Places: Fort Tombecbe Monument, Epes, Alabama

The area comprising the states of Louisiana, Mississippi and Alabama passed from one colonial power to another prior to being acquired during the Louisiana Purchase of 1802.  Beginning as French possessions, they also were under British and later Spanish control.  One site that exemplifies this is Fort Tombecbe, now just a historical marker near Epes, Sumter County, Alabama.

Fort Tombecbe was built in 1736-37 under the direction of Jean-Baptiste le Moyne de Bienville, then Governor of the Louisiana territory.  As covered in the last post, this was at the height of the French/Choctaw war with the Chickasaw British.  Built on a limestone bluff 270 miles upriver from Mobile on the Tombigbee River, de Bienville intended it as a fort to protect the Choctaw from the Chickasaw and facilitate trade between the French and their allies.  Actually, it was a staging area for his disastrous raids on the Chickasaw and intended to deter the British from further incursion into French Territory.
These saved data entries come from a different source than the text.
Se 5.6 5.836 9.732
Se 7.24 8.777 9.718
Se -0.043 11.638 9.748
Se -5.646 11.702 9.724
Se 7.315 14.597 9.742
Se 5.667 11.647 9.754
Se -9.725 14.645 9.837
Se -4.052 14.65 9.841
Se -5.625 17.599 9.823
Se -3.984 20.607 9.784
Pd -0.419 21.147 9.818
Se -9.567 8.758 9.956
Se -11.266 11.714 9.995
Se 1.612 14.527 9.965
Se 5.735 17.471 10.012
Se -0.002 17.47 10.201
Se 1.763 20.308 10.528
Se -16.585 11.512 10.994

A slab (Pd25Se48, charge +1, net moment 1 μB), relaxed in HSE06:
73
Lattice="17.0428 11.6918 0 -17.0428 11.6918 0 0 0 17" pbc="T T F"
Se -1.195 1.369 7.225
Se 14.194 10.036 7.326
Se 2.894 4.327 7.412
Se -2.838 4.353 7.364
Se -1.264 7.271 7.408
Se 10.11 7.209 7.452
Se 4.463 7.251 7.469
Se -2.852 10.172 7.527
Se 2.856 10.188 7.513
Se 8.487 10.164 7.472
Se 10.079 13.136 7.524
Se -8.527 15.977 7.516
Se -2.828 15.979 7.541
Se -12.588 13.047 7.599
Se -6.93 13.053 7.584
Se -1.232 13.085 7.56
Se 4.451 13.108 7.621
Se -1.196 18.896 7.561
Se -6.93 7.219 7.68
Se -8.526 10.139 7.67
Se -14.205 10.151 7.677
Se 2.856 16.02 7.699
Se 8.544 16.007 7.737
Se 4.453 18.916 7.727
Pd 13.568 12.311 7.901
Pd -0.592 3.644 8.013
Pd 2.231 6.553 8.148
Pd 10.723 9.452 8.142
Pd -3.451 6.547 8.225
Pd 7.9 6.533 8.22
Pd -0.618 9.471 8.217
Pd -3.452 18.221 8.23
Pd 5.07 3.619 8.253
Pd 5.067 9.47 8.254
Pd -14.822 12.42 8.323
Pd -3.457 12.394 8.298
Pd 2.225 12.394 8.32
Pd 7.9 12.381 8.306
Pd -6.303 15.301 8.266
Pd -0.617 15.307 8.332
Pd -0.658 21.15 8.279
Pd -11.985 9.465 8.44
Pd -6.288 9.457 8.369
Pd -9.144 12.386 8.363
Pd 5.075 15.317 8.43
Pd 10.776 15.311 8.396
Pd 2.215 18.243 8.436
Pd -9.133 6.54 8.473
Se -3.938 2.838 8.832
Se -0.007 5.852 8.829
Se 11.411 11.673 8.821
Se -0.063 0.067 8.893
Se 1.601 3.004 8.887
Se 1.606 8.765 8.936
Se -5.683 17.548 8.948
Se -4.1 20.466 8.887
Se 5.678 5.861 8.96
Se -4.039 8.77 9.026
Se 7.293 8.767 8.966
Se -0.002 11.68 9.018
Se -9.759 14.641 9.038
Se -4.084 14.627 9.028
Se -5.625 5.855 9.115
Se -11.363 11.715 9.131
Se -5.667 11.701 9.067
Se 5.686 11.679 9.055
Se 1.587 14.604 9.115
Se -0.021 17.537 9.107
Se 1.543 20.486 9.131
Se -9.76 8.783 9.174
Se 7.29 14.58 9.155
Se 5.687 17.539 9.211
Pd -1.768 1.718 9.775

A slab (Pd25Se48), relaxed in HSE06:
73
Lattice="17.0428 11.6918 0 -17.0428 11.6918 0 0 0 17" pbc="T T F"
Se 2.854 4.349 7.225
Se -12.586 13.115 7.219
Se -2.849 4.313 7.295
Se -6.913 7.243 7.313
Se -1.25 7.256 7.271
Se 4.46 7.267 7.279
Se -8.5 10.181 7.339
Se -2.847 10.18 7.344
Se 2.846 10.189 7.311
Se 10.132 13.081 7.348
Se 8.521 16.007 7.332
Se -1.233 1.376 7.359
Se 10.142 7.242 7.395
Se -14.24 10.137 7.438
Se 14.251 10.141 7.441
Se 8.539 10.167 7.352
Se -6.913 13.094 7.394
Se -1.245 13.096 7.403
Se 4.431 13.117 7.379
Se -8.503 16.017 7.363
Se -2.838 16.015 7.492
Se 2.804 16.048 7.508
Se 4.352 18.91 7.486
Se -1.212 18.91 7.609
Pd -0.618 3.639 8.011
Pd 5.063 3.644 7.998
Pd -3.457 6.548 8.036
Pd 2.232 6.569 7.983
Pd -11.951 9.469 8.012
Si 2.254 0.295 7.843
O 9.267 0.518 7.773
Si 11.383 3.467 7.843
O 5.539 3.691 7.773
Si 7.656 6.64 7.843
O 1.812 6.864 7.773
Si 3.929 9.813 7.843
O 10.941 10.037 7.773
O 0 2.816 7.898
O 9.129 5.989 7.898
O 5.402 9.162 7.898
O 1.675 12.335 7.898
Si 5.232 0.017 8.345
O 2.383 1.84 8.29
Si 1.505 3.19 8.345
O 11.512 5.013 8.29
Si 10.634 6.363 8.345
O 7.785 8.186 8.29
Si 6.907 9.536 8.345
O 4.058 11.358 8.29
O 7.806 2.577 8.414
O 4.078 5.75 8.414
O 0.351 8.923 8.414
O 9.481 12.096 8.414
Si 9.108 1.722 8.846
O 10.407 2.679 8.862
Si 5.377 4.888 8.855
O 6.678 5.846 8.865
Si 1.651 8.069 8.862
O 2.957 9.018 8.863
Si 10.776 11.238 8.851
O -0.774 12.19 8.865
O 5.279 0.652 9.822
O 1.532 3.826 9.826
O 10.658 7 9.826
O 6.904 10.16 9.833
O 8.933 1.147 10.342
O 5.182 4.29 10.346
O 10.538 10.676 10.346
O 1.462 7.551 10.385
Si 4.584 0.372 11.244
O 0.067 2.163 11.237
O 9.153 5.367 11.233
O 1.762 11.642 11.188
Si 0.863 3.573 11.267
Si 9.972 6.765 11.261
O 5.486 8.507 11.311
Si 6.26 9.93 11.293
O 3.548 1.574 11.549
O -0.142 4.79 11.605
O 8.976 7.987 11.594
O 5.247 11.141 11.633
Si 9.401 1.386 11.873
Si 5.639 4.486 11.888
Si 1.91 7.744 11.934
Si 11.047 10.87 11.871
O -0.338 10.243 12.031
O 10.859 0.759 12.149
O 7.122 3.901 12.146
O 9.529 2.956 12.228
O 3.379 7.126 12.18
O 5.724 6.05 12.259
O -1.678 12.433 12.265
O 5.725 0.397 12.393
Si 12.408 1.124 12.379
O 2.023 3.563 12.397
Si 8.664 4.31 12.366
O 11.126 6.752 12.396
Si 4.938 7.451 12.421
O 2.008 9.294 12.394
O 7.439 9.973 12.396
Si 1.177 10.685 12.373
Si 3.332 2.667 12.725
Si 5.038 12.29 12.75
O 8.315 0.642 12.802
O 4.607 3.661 12.832
Si -0.398 5.907 12.751
Si 8.747 9.097 12.756
O 10.024 10.085 12.849
O 0.853 6.926 12.853
O 1.266 11.531 13.749
O -0.215 1.817 13.839
O 8.886 4.983 13.837
O 5.159 8.05 13.912
H 3.149 0.902 14.061
O 3.025 1.865 14.113
H 0.689 1.767 14.177
H 9.794 4.948 14.17
O -0.737 5.168 14.165
H 6.069 8.219 14.19
O 8.397 8.358 14.163
O 4.864 11.608 14.195
H -0.409 4.269 14.281
H 8.727 7.462 14.29
H 5.989 1.538 14.526
H 1.947 11.353 14.486
H 3.441 9.208 15.052
H 1.741 9.275 15.544
C 6.154 1.793 15.571
H 6.933 2.559 15.617
O 8.93 0.591 15.692
C 2.754 9.595 15.805
N 2.813 11.068 15.846
Si 4.452 11.695 15.754
H 5.222 2.218 15.962
N 6.554 0.628 16.339
H 5.337 10.868 16.593
H 0.902 11.281 16.685
O 9.629 0.697 16.773
H 3.016 9.155 16.775
H 4 0.003 16.867
C 1.927 11.605 16.882
O 7.901 12.291 17.353
C 6.815 0.906 17.73
H 7.64 1.623 17.829
H 2.203 11.261 17.888
H 5.934 1.346 18.214
H 5.043 12.688 18.262

A slab (C4H28N2O67Si33), relaxed in r2SCAN+rVV10 with the first 40 atoms held:
134
Lattice="12.8567 0 0 -2.0524 12.6918 0 0 0 27.5" pbc="T T F"
H 7.08 2.814 6
H 3.353 5.987 6
H -0.375 9.16 6
H 8.755 12.333 6
H 1.73 0.184 6.474
H 10.859 3.357 6.474
H 7.132 6.53 6.474
H 3.405 9.703 6.474
O 5.86 1.102 7.332
O 2.133 4.275 7.332
O 11.262 7.448 7.332
O 7.535 10.621 7.332
Si 6.589 2.542 7.355
Si 2.862 5.715 7.355
Si -0.866 8.888 7.355
Si 8.264 12.061 7.355
Si 2.254 0.294 7.843
O 9.266 0.518 7.774
Si 11.383 3.467 7.843
O 5.539 3.691 7.774
Si 7.656 6.64 7.843
O 1.812 6.864 7.774
Si 3.929 9.813 7.843
O 10.942 10.037 7.774
O 0 2.816 7.898
O 9.129 5.989 7.898
O 5.402 9.162 7.898
O 1.675 12.335 7.898
Si 5.232 0.017 8.345
O 2.383 1.84 8.29
Si 1.505 3.19 8.345
O 11.512 5.013 8.29
Si 10.634 6.363 8.345
O 7.785 8.186 8.29
Si 6.907 9.536 8.345
O 4.058 11.358 8.29
O 7.806 2.577 8.414
O 4.078 5.75 8.414
O 0.351 8.923 8.414
O 9.48 12.096 8.414
Si 9.107 1.723 8.842
O 10.408 2.678 8.865
Si 5.374 4.888 8.854
O 6.678 5.842 8.866
Si 1.654 8.07 8.857
O 2.957 9.021 8.862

The British acquired the Fort in 1763 under the Treaty of Paris which ended the French and Indian/Seven Years War (1755-1763).  It was renamed Fort York.  They later abandoned the outpost and it was reacquired by the site's original custodians, the Choctaw.  The Spanish acquired the site from the Choctaw by a treaty and renamed it Fort Confederacion, but they took abandoned it in turn.  The outpost was too remote to make a permanent garrison feasible.  The United States acquired the land, but the old fort was used as a trading post, not a military garrison.  It fell into disuse and was abandoned in the 19th century and played no part in the Civil War.  It is now on land owned by the University of West Alabama and nothing remains of it but a marker overgrown by brush.